Director of Lance Henriksen’s cult classic, “Bone Dry“, Brett A. Hart, is making headway with his next movie: “King“ - a modern fable with a new slant on the morality tale written by Brett and Scott Christian Spencer. “Bone Dry” producer Greg Hughs will be again working with Brett on “King”.
“King” is a two hander thriller with imagery and symbolism inspired by classics like “Beauty & the Beast” and “Little Red Riding Hood”. Along with Hitchcock’s “The Birds”, Stephen King’s “Cujo”, “Misery” and “Dolores Claiborne”.
Attached to the production is actress Dee Wallace, who you may remember from “Bone Dry”, “Critters”, “The Howling” or “E.T: The Extra Terrestrial”.
Horror writer Stephen King recently made the following observation on Dee at Scottholleran.com:
“The only actor or actress that has won a major award for anything based on my work was Kathy Bates for Misery, and she certainly deserved an Oscar.
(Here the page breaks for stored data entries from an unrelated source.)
Output of a DFT surrogate for known or invented materials

Q: What does ML-r²SCAN give for Al₃PdY₄ in Pmm2?
A: The lowest plasmon frequency is 13 eV.

Q: What does ML-r²SCAN give for F₅FrHf in P2₁/c?
A: The average phonon frequency is 242 cm^-1.

Task: estimate the ML-r²SCAN result for Pt₄Sb₃Sn in Pm (remark: probably metallic, and in good metals electrons carry most of the heat).
Answer: minimal lattice thermal conductivity (k_min) 0.55 W m⁻¹ K⁻¹

Task: estimate the ML-HSE06 result for Ca2InSbSe5 in Cmc21.
Answer: predicted direct band gap 1.9 eV

Task: estimate the ML-r²SCAN result for BaNiZn2Pt in P4/mmm.
Answer: CIELAB lightness L* 75

Q: What does ML-r²SCAN give for Ta4PtGe in I422?
A: The mean interband ε″ (800–2500 nm) is 42.

Q: What does ML-r²SCAN give for Ag₂F₆GdNa in Fm3̄m?
A: The cell volume per atom is 15 A^3/atom.

Q: What does ML-r²SCAN give for YbCu4Ru in F-43m?
A: The volume-normalized absorption cross section of a small nanosphere in water (400–700 nm) is 14 μm²/μm³.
Estimates, from a fitted model

For each compound: ML-estimated static dielectric constant; ML-estimated Debye θ [K]; ML-estimated average atomic volume [Å³]
CuIrF₆: 5.5 219 12.46
BeBGeO₄(OH): 6.0 634 9.35
KSrP2.25As0.75O9: 7.7 406 13.98
Ca₀.₀₂TiPb₀.₉₈O₃: 120 315 12.87
LaAl₀.₈V₀.₂O₃: 24 539 11.29
Ba₂InNb₀.₉₄Ta₀.₀₆La₀.₀₃₆O₆.₀₅₄: 30 447 14.30
Sr₂LaAsO₆: 17 422 14.46
Ca₂HoNbO₆: 27 494 13.01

ML-DFT-r2SCAN gives a neutral O vacancy in Mo2SiO6 (P42/mnm) (O-rich) an E$_{f}$ of 5.08 eV.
Estimates, from a fitted model

For each compound: ML-estimated formation enthalpy [eV per atom]; ML-estimated average volume per atom [Å³]
Cs3Li(CrO4)2: -2.12 19.1
Ba3N2: -0.67 28
NiW2: -0.01 14.1
Ca2HfSi2: -0.61 23
AsBr6Ir: -0.47 30
NiO3Pd: -0.85 10.1
Nb2O12Sr4Te: -2.86 13.3
Li8O6Pd: -1.84 8.6
H4InK: -0.10 17.1
La0.91Y0.09H3: -0.61 11.1
K3AlH6: -0.32 15.4
H5LiMn2: -0.17 8.4
CuNiS2: -0.40 16.1
CrO5Te: -1.52 12.1
I3Te: -0.13 41
Ni3Si5Yb2 (Ibam, orthorhombic): -0.71 15.0
Rb4SbC2BrO7: -1.84 19.5
K(CuS)2: -0.69 19.4
H2Zn: 0.04 11.1
Be2Sn: 0.09 15.3
Cd2Ge3Na4O10: -1.89 14.1
O3Pd2: -0.47 11.3
Ag2P: 0.02 17.6
C4Si3Ti5: -0.71 12.0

Approximate values from a learned model for known or invented materials (not first-principles results).

Within ML-r²SCAN, Li2Tb2TiF12 (P-4, No. 81) (at T = 300 K) is found to have a lattice thermal conductivity κ_pure of isotopically pure material of 2.33 W/(m K). Dy2In4Ga15Co3Ni21 (Pmm2, No. 25) was studied in ML-r²SCAN, where its modulus of rigidity (G) equals 63 GPa. the CdS/In0.25Al0.4375Ga0.3125As0.25P0.3125Sb0.4375 heterojunction (substrate: GaAs0.5625P0.4375(001)) was studied in ML-HSE06+SOC (remark: this method failed a lab check), where its barrier height for electrons going from the first layer to the second layer equals 0.70 eV. Within an ML model of the study of a defect (r²SCAN, against HSE06's band edges), Sr on Rb's site in RbZn4As3 (P4/mmm) (remark: further charges may be stable) is found to have a formation energy of the defect with the Fermi level at mid-gap, under growth conditions that favour it of 0.54 eV.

Values estimated by a neural network for real and hypothetical materials (not calculations):

AuTiSc3F5 [No. 12] / ML-r²SCAN / G 25.4 GPa
Sn2GaCa (151) [No. 63] / ML-r²SCAN / E_vac − EF 3.78 eV
Y4GeSe3 [No. 139], (Ge_Y + Y_Ge) defect complex, charge: 0 / ML-r²SCAN / formation energy of a close antisite pair 8.72 eV
TaLiO2 [No. 194], Cl at the O position (Cl_O), in the growth that favours it most / ML-r2SCAN with HSE06 band edges (remark: further charges may be stable) / E_form (EF at midgap) 3.99 eV
thallium in iridium at 450 K / ML-r²SCAN / GB segregation free energy -1.17 eV
Cu2LiKGeS4 [No. 13] / ML-HSE06 with spin-orbit coupling where it matters, over all directions / conduction-band effective mass 0.47 m_0
CuSr8Sb5 [No. 82] / ML-HSE / predicted energy gap 1.33 eV
Ga9Al8Nb3La8 [No. 65] / ML-r²SCAN / predicted energy gap 0.00 eV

crystal & symmetry & system & theory & result \\
\hline
KNa$_{3}$La$_{4}$Ag$_{8}$As$_{8}$ & C2/m & - & ML-DFT-HSE06 & predicted band gap with SOC 0.54 eV \\
Ta2V2Pt & C2/m & - & ML-DFT-r2SCAN & modulus of elasticity 226 GPa \\
La$_{2}$P & P4/nmm & - & ML-DFT-r2SCAN & C$_{33}$ 102 GPa \\
Ga$_{0.0625}$Al$_{0.9375}$Sb/In$_{0.625}$Al$_{0.375}$As$_{0.8125}$Sb$_{0.1875}$ heterojunction on a (001) GaSb substrate & - & - & ML-HSE06+SOC & predicted band gap E$_{g}$ of In$_{0.625}$Al$_{0.375}$As$_{0.8125}$Sb$_{0.1875}$ 0.69 eV \\
NdMn4Al8 & I4/mmm & - & ML-DFT-r2SCAN & real part of the dielectric function at 633 nm 1.3 \\
Ti$_{6}$CoGa & Pm$\bar{3}$ & - & ML-DFT-r2SCAN & plasmonic quality factor −ε$_{1}$/ε$_{2}$ at 633 nm 0.26 \\
Mn$_{4}$AgZn$_{4}$Al & P4/mmm & - & ML-r2SCAN+rVV10 & absolute spin polarisation at the Fermi level 0.4 % \\
VIr12Zr3 & P4/mmm & - & ML-DFT-r2SCAN & DOS spin polarization at E$_{F}$ 6 % \\
Ba$_{3}$Ra$_{3}$Mn$_{3}$NbSb$_{3}$F$_{13}$ & P4/nmm & at 300 K & ML-DFT-r2SCAN & specific-heat-weighted anharmonic phonon linewidth in percent of frequency 3.09 \\
Mg$_{4}$ZnSn$_{3}$ & P4/mmm & - & ML-DFT-r2SCAN & CIE L* 90.7 \\
Tl2YAuI6 & P1 & - & ML-r2SCAN+rVV10 & energy separation ΔE to the next valence band 0.149 eV \\
Cs$_{2}$KCa$_{3}$H$_{9}$ & R$\bar{3}$m & - & ML-DFT-r2SCAN & m$_{h}$* along c 2.76 mₑ \\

crystal & method & remark & static relative permittivity \\
\hline
amorphous Y$_{0.5}$Zr$_{0.38}$Hf$_{0.12}$O$_{1.75}$ & ML-DFT-r2SCAN & a learned potential made the glass & 21.0 \\
amorphous Si–B (66 at.% Si and 34 at.% B, ρ = 2.215 g/cm³) & ML-DFT-r2SCAN & a learned potential made the glass & 19.3 \\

Crystal	Functional	Remark	Gate electrode EWF [eV]
W3Si on an a-HfO2 substrate	ML-r2SCAN	a learned potential made the glass; this method failed a lab check	3.96
crystalline Mo3NbN4 on amorphous Al2O3	ML-r2SCAN	a learned potential made the glass; this method failed a lab check	3.59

But Dee Wallace probably deserved to be nominated for Cujo as much if not more than Kathy Bates. It’s a performance that grows in my eye every time I see it – it was absolutely a terrific job.”
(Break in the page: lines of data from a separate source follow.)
Output of a DFT surrogate (not first-principles results).

Calculations on Ti0.45Nb0.32Ge0.23Ox glass with ML-r2SCAN+rVV10 (remark: a learned potential made the glass) yield a density of 4.09 g/cm³.
With an ML model of a learned potential, we obtain for Sr0.38Al0.33Ta0.17Si0.12Ox glass a density of 4.46 g/cm³.
Calculations on Ti3Pt5 on Si(001), with segregated Sr with ML-r2SCAN with HSE06 band edges (remark: this method failed a lab check) yield an electron barrier of 0.43 eV.
With ML-r²SCAN, we obtain for LiSc3Ir4O16 (space group P21/c) a predicted band gap of 0.00 eV.
With ML-r²SCAN, we obtain for Te in the Ru matrix (T = 650 K) a free energy of segregation to grain boundaries of -1.01 eV.
With ML-r²SCAN, we obtain for AuVTeS6 (space group P-62m) a plasma frequency of 0.40 eV.
With ML-r²SCAN, we obtain for Al4B6O15 (space group R3) a hole mass of 5.8 m_e.
Calculations on chromium diphosphide (space group P63/mmc) with ML-r2SCAN, quasi-harmonic to first order yield a mean linear thermal expansion at 300 K by r2SCAN of 6.5 10⁻⁶/K.
With ML-r²SCAN, we obtain for Ni6Fe3S8 (space group R3m) a mean linear thermal expansion at 300 K of 10.6 ppm/K.
With ML-r2SCAN with HSE06 band edges, we obtain for Pr on Zn's site in Zn2BeO3 (space group Imm2) (remark: further charges may be stable; 4f levels left out) a transition level above valence band (+1/0) of 3.53 eV.
Calculations on ThN2 (space group P6/mmm) with ML-r2SCAN+rVV10 yield a predicted band gap of 0.00 eV.
With ML-r²SCAN, we obtain for Rb2TlAlO4 (space group I-4) a formation energy of -1.91 eV per atom.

Values estimated by a neural network for known or invented materials (not calculations):

Zr₃RhS₈ in R3̄m / ML-r2SCAN+rVV10 / elastic modulus c12: 33 GPa
Na₂ZnIn₆O₁₁ in C2/c / ML-r2SCAN shifted to the HSE06 gap / α_direct at λ = 589 nm: 0.0 per μm
Ru₄Pd₃ in I4/mmm / ML-r2SCAN / visible light transmittance of a 10 nm film: 10.3 %
Sr₂GdFeO₅ in Cmc2₁ / ML-r2SCAN+U / P-wave velocity V_P: 5.22 km/s
Pm-3m CsPbCl3(110) on Fm-3m GeTe(110) / ML-r2SCAN+rVV10 with HSE06 band edges / CBO (CsPbCl₃ relative to GeTe): 0.21 eV
Sr2Ru2B2C in C2/m / ML-r2SCAN / hyperbolic window width: 0.014 eV
Ti₈Rh₃Ag in P4/mmm / ML-r2SCAN / bulk modulus B: 155 GPa
SrMo₂(PGe₄)₃ in R3̄c / ML-r2SCAN / electronic density of states at the Fermi level N(E_F): 0.237 per eV per atom
Sb₂Pd₃PtCa₄ in P4̄m2 / ML-r2SCAN / 650 nm reflectance: 44.8 %
HfMn₅ in F4̄3m / ML-r2SCAN / free-carrier plasma energy without interband screening: 1.55 eV
Mn₅Ru₆In in Immm / ML-r2SCAN / electronic density of states at the Fermi level N(E_F): 0.66 per eV per atom
Sr₆Zn₅Si in Cmmm / ML-r2SCAN / interband ε_2 at 1.25 eV: 18.7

crystal, symmetry, case, theory, remark, result
orthorhombic Ir3Ba2, Cmce, -, ML-r2SCAN, -, estimated band gap 0.00 eV
Ag2O(110) [Pn-3m] contacted by Tm(0001) [P6_3/mmc], -, -, ML-r²SCAN+rVV10 with HSE06 band edges, this method failed a lab check; 4f levels left out, electron barrier 0.05 eV
film of OsAs2(010) [Pnnm] on FeAs2(001) [Pnnm], -, -, ML-r²SCAN+rVV10 with HSE06 band edges, -, valence offset (film less substrate) -0.32 eV
InGaN2(100) [Pmc2_1] [wurtzite (11-20)]/SiO2(01-11) [P3_221], -, -, ML-r²SCAN+rVV10, this method failed a lab check, work of separation 1.88 J/m²
amorphous Sn–Te (13 at.% Sn and 87 at.% Te), -, -, ML-r²SCAN+rVV10, a learned potential made the glass, density 5.92 g/cm³
trigonal NiZrMg2, P-3, -, ML-r2SCAN, -, phonon-limited resistivity at 300 K 58 μΩ cm
PaIr3(100) [Pm-3m]/TiGe2(111) [Fddd], -, -, ML-r²SCAN+rVV10, this method failed a lab check, work of separation 4.46 J/m²
tetragonal Al2Cu2Sr, P4/nmm, -, ML-r2SCAN, without LO-TO splitting, highest zone-center phonon frequency 286 cm-1
tetragonal HBiCu2O4, P4/nmm, -, ML-r2SCAN, -, hole mass 1.69 m_e
amorphous Al37Si33La30 oxide, -, -, ML-r2SCAN, a learned potential made the glass, formation energy -3.27 eV/atom
triclinic Ni5V2O12, P1, (1-10) facet, ML-r²SCAN+U, -, surface energy 0.90 J/m2
tetragonal Nb7Ba2O10, I4/mmm, -, ML-r2SCAN, -, estimated band gap 0.00 eV
cubic AlCuLaLi, F-43m, (210) facet, ML-r2SCAN, -, work function 2.86 eV
Ba3Zn2P4, C2/m, (010) surface, ML-r²SCAN+rVV10, -, surface energy 0.86 J/m2
CsZnBr3, Cmc21, -, ML-GW (G0W0@r²SCAN), -, estimated band gap 6.22 eV
monoclinic Al2In2AsP3, C2, (210) facet, ML-r2SCAN, -, surface energy 0.86 J/m2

A fitted model's guesses for known or invented materials

ML-r2SCANh gives monoclinic Ta$_2$Zr$_6$O$_{17}$ in C2, monoclinic an ion-clamped dielectric constant of 4.84. ML-HSE06 + spin-orbit coupling predicts that Al0.9375Ga0.0625Sb/In0.875Ga0.125As0.4375P0.5625 on InAs(001) (remark: this method failed a lab check) has a conduction band offset E$_c$(In$_{0.875}$Ga$_{0.125}$As$_{0.4375}$P$_{0.5625}$) − E$_c$(Al$_{0.9375}$Ga$_{0.0625}$Sb) of -1.11 eV. ML-r²SCAN predicts that monoclinic ScLiGe$_2$O$_6$ in P2$_1$/c, monoclinic (temperature: 300) has an average LTC at room temperature excluding isotope scattering, from r2SCAN Boltzmann transport calculations of 2.79 W/mK. ML-r²SCAN predicts that S in Pt at 750 K has a free energy of grain boundary segregation of -1.17 eV. ML-r2SCAN+rVV10 gives trigonal Hf$_2$ON$_2$ in P$\bar{3}$c1, trigonal an average LTC at room temperature excluding isotope scattering, from r2SCAN Boltzmann transport calculations of 12.0 W/mK. ML-r2SCAN+rVV10 gives monolayer GaS on Mg(10-10) an unrelaxed work of separation W$_{sep}$ of 0.28 J/m². ML-r2SCAN+rVV10 predicts that amorphous Al41In36Si13Mg10 oxide (remark: a learned potential made the glass) has an energy of formation ΔE$_f$ of -2.62 eV/atom. ML-r2SCAN+rVV10 predicts that monoclinic Pd$_2$NiP$_4$S$_2$ in P2$_1$/c, monoclinic has an estimated band gap E$_g$ of 0.50 eV. ML-r²SCAN gives Li2GdON in P3m1 a formation energy from the elements of -1.84 eV/atom. ML-r²SCAN predicts that rhombohedral Cu$_3$Mg$_2$Ge in R$\bar{3}$m, rhombohedral has a formation energy from the elements of -0.18 eV/atom. ML-r²SCAN gives trigonal RbNa$_2$At$_3$Pt$_3$O$_{18}$ in P312, trigonal a total (electronic + ionic) dielectric constant of 10.0. ML-r2SCAN+U predicts that the (010) face of monoclinic PuAcK$_2$O$_6$ in P2$_1$/c, monoclinic has a surface energy γ of 0.73 J/m². ML-r²SCAN gives a neutral holmium vacancy (VHo) in monoclinic Mo$_2$Ho$_2$C$_3$ in C2/m, monoclinic (Ho-rich) an energy of formation of 4.90 eV. ML-r²SCAN predicts that Sc-doped Ni at 450 K has a free energy of grain boundary segregation of -0.98 eV. ML-r²SCAN predicts that cubic Au$_4$CoNb in F$\bar{4}$3m, cubic has an estimated band gap E$_g$ of 0.00 eV. ML-r²SCAN gives rhombohedral MnZnBi$_2$O$_6$ in R3, rhombohedral an estimated band gap E$_g$ of 1.72 eV.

Also on board is Screen Queen Scout Taylor-Compton who Horror fans are bound to remember from the Rob Zombie “Halloween” remakes among many other bloody films!
So why is it called “King”? Brett’s answer is not atypical for film production!
“When I initially started working on “King” it was called “Caesar”. But when Fox announced that their Planet of the Apes was going to be called this… I changed to “King”. And they ironically changed theirs to Rise of the Planet of the Apes.
I’m actually REALLY glad that happened. Caesar was actually inspired by Planet Of The Apes from the 70s. I wanted something that referenced intelligence in an animal.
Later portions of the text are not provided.